Franklin is unusual in that it has both middle- and high school grades. I’ve included Franklin here because the by-grade data cut out any effect of the high school grades. All the same, Franklin is a selective school so its numbers don’t compare directly to the mainstream middle schools.
Aside from Franklin, only Hill beat the state average. Binford handily beat the nominal benchmark for English accreditation (75%). The Not ED students of the remaining schools failed at either bad or catastrophic rates.
As to the ED students, only Franklin broke 50% on the 6th grade reading tests.
Turning to the seventh grade:
This time MLK replaced Henderson in the clutches of the suppression rule. Elkhardt-Thompson and Boushall stayed in the race to the cellar, joined there by Henderson.
As to the ED students, Franklin led the pack.
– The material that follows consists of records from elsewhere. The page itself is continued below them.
Relaxed structures: NaNbO3/NaSbO3 on CaTiO3(001)

Each layer is strained to the substrate's lattice, and an alloy is one ordered cell. In a superlattice, the layers' middles were held while the interfaces relaxed.

Bulk NaNbO3, strained in its (001) plane, started from a⁻a⁻c⁺ tilts (NaNbO3), relaxed in r2SCAN:
{"group": "Pnma", "cell": {"a": 5.401, "b": 7.839, "c": 5.401}, "sites": [["Na", "4c", 0.0273, 0.75, 0.5004], ["Nb", "4a", 0, 0, 0], ["O", "4c", 0.0163, 0.25, 0.0632], ["O", "8d", 0.1975, 0.0325, 0.697]]}

Bulk NaNbO3, strained in its (001) plane, started from a⁻a⁻c⁻ tilts (NaNbO3), relaxed in r2SCAN:
{"group": "C2/c", "cell": {"a": 9.54, "b": 5.401, "c": 5.401, "beta": 123.9}, "sites": [["Na", "4e", 0, 0.2404, 0.75], ["Nb", "4d", 0.25, 0.25, 0.5], ["O", "4e", 0, 0.2102, 0.25], ["O", "8f", 0.2315, 0.4418, 0.7899]]}

A superlattice of the two layers (24 Na, 11 Nb, 72 O and 13 Sb atoms), relaxed in r2SCAN:
120
Lattice="5.401 0 0 0 5.401 0 0 0 46.564" pbc="T T T"
Nb 0 0.011 0.021
Sb 2.703 2.711 0.023
O 3.793 1.111 0.323
O 4.305 3.806 0.323
O 0.365 0.098 1.97
Na 5.372 2.523 1.988
O 2.316 2.808 1.965
Na 2.727 5.228 1.984
O 3.783 1.106 3.66
O 4.324 3.805 3.666
Nb 2.677 2.635 3.915
Nb 0.032 5.336 3.921
O 1.047 1.669 4.184
O 1.658 4.371 4.185
Na 2.724 0.127 5.899
O 3.036 2.618 5.875
Na 5.378 2.823 5.897
O 5.063 5.323 5.883
O 1.064 1.634 7.585
O 1.637 4.334 7.585
Nb 0 0 7.839
Nb 2.7 2.7 7.839
O 3.764 1.067 8.094
O 4.337 3.767 8.094
O 0.342 0.088 9.799
Na 0.002 2.553 9.799
O 2.359 2.788 9.799
Na 2.699 5.254 9.799
O 3.764 1.067 11.504
O 4.337 3.767 11.504
Nb 0 0 11.759
Nb 2.7 2.7 11.759
O 1.064 1.634 12.013
O 1.637 4.334 12.013
Na 2.702 0.147 13.718
O 3.042 2.613 13.718
Na 5.399 2.848 13.718
O 5.059 5.313 13.718
O 1.048 1.663 15.427
O 1.648 4.361 15.425
Nb 2.688 2.646 15.682
Nb 0.021 5.349 15.68
O 3.77 1.09 15.933
O 4.325 3.794 15.935
O 0.341 0.094 17.638
Na 0.01 2.555 17.613
O 2.357 2.792 17.639
Na 2.692 5.254 17.612
O 3.749 1.04 19.32
O 4.354 3.74 19.319
Nb 5.374 0.07 19.597
Nb 2.729 2.771 19.596
O 1.085 1.596 19.848
O 1.617 4.297 19.848
Na 2.663 0.196 21.513
O 3.098 2.601 21.546
Na 0.038 2.895 21.512
O 5.005 5.299 21.546
O 1.08 1.607 23.129
O 1.623 4.308 23.132
Sb 2.701 2.693 23.481
Sb 0.001 5.393 23.481
O 3.78 1.08 23.811
O 4.323 3.78 23.813
O 0.467 0.123 25.403
Na 5.366 2.49 25.401
O 2.234 2.822 25.404
Na 2.737 5.191 25.401
O 3.785 1.091 26.984
O 4.317 3.791 26.984
Sb 2.701 2.698 27.328
Sb 0 5.399 27.328
O 1.085 1.605 27.67
O 1.616 4.305 27.67
Na 2.664 0.205 29.251
O 3.168 2.574 29.251
Na 0.036 2.905 29.251
O 4.934 5.274 29.251
O 1.085 1.607 30.833
O 1.616 4.308 30.833
Sb 0 0 31.175
Sb 2.7 2.7 31.175
O 3.785 1.093 31.518
O 4.316 3.794 31.518
O 0.467 0.125 33.099
Na 5.365 2.495 33.099
O 2.234 2.826 33.099
Na 2.737 5.195 33.099
O 3.785 1.093 34.68
O 4.316 3.794 34.68
Sb 0 0 35.023
Sb 2.7 2.7 35.023
O 1.085 1.607 35.365
O 1.616 4.308 35.365
Na 2.664 0.206 36.946
O 3.167 2.575 36.946
Na 0.036 2.906 36.946
O 4.934 5.276 36.946
O 1.085 1.607 38.528
O 1.616 4.308 38.527
Sb 0 0 38.869
Sb 2.701 2.701 38.872
O 3.786 1.093 39.213
O 4.317 3.794 39.213
O 0.468 0.124 40.793
Na 5.366 2.495 40.797
O 2.235 2.828 40.795
Na 2.737 5.195 40.796
O 3.782 1.09 42.381
O 4.319 3.789 42.385
Sb 2.701 2.699 42.722
Sb 0.001 5.4 42.713
O 1.083 1.611 43.059
O 1.619 4.309 43.068
O 5.004 5.314 44.642
Na 2.683 0.187 44.666
O 3.154 2.585 44.651
Na 0.037 2.89 44.664
O 1.104 1.609 46.305
O 1.608 4.307 46.303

Otherwise, only Brown and Hill broke 50%.
The 8th grade data were another chorus of the same distressing song.
The math data were even more disturbing.
Turning to the school averages we lose Franklin: The database will not give an average over just the middle school students there.
On the reading tests we see Not ED students did well at Hill and Binford.
None of the other schools made the nominal benchmark for accreditation.
No school did well with its ED students.
In terms of the Not ED/ED differences, Hill and Binford did a Munford: Despite excellent Not ED numbers, the ED pass rates were unusually low.
The other schools produced unusually small Not ED/ED differences and the Boushall numbers are anomalous, with the ED students outscoring the Not ED.
Turning to the Not ED math data, we see Hill did well again while Binford performed at the margin and the other schools languished in failure.
The ED math numbers were even worse than the reading, with no school breaking 50%.
The Not ED/ED differences were similar to those on the reading tests with Hill’s ED underperformance even more exaggerated, Binford’s less so, and Boushall again an anomaly.
In light of these data, it is no mystery why Richmond’s enrollment drops over 15% between the 5th and 6th grades.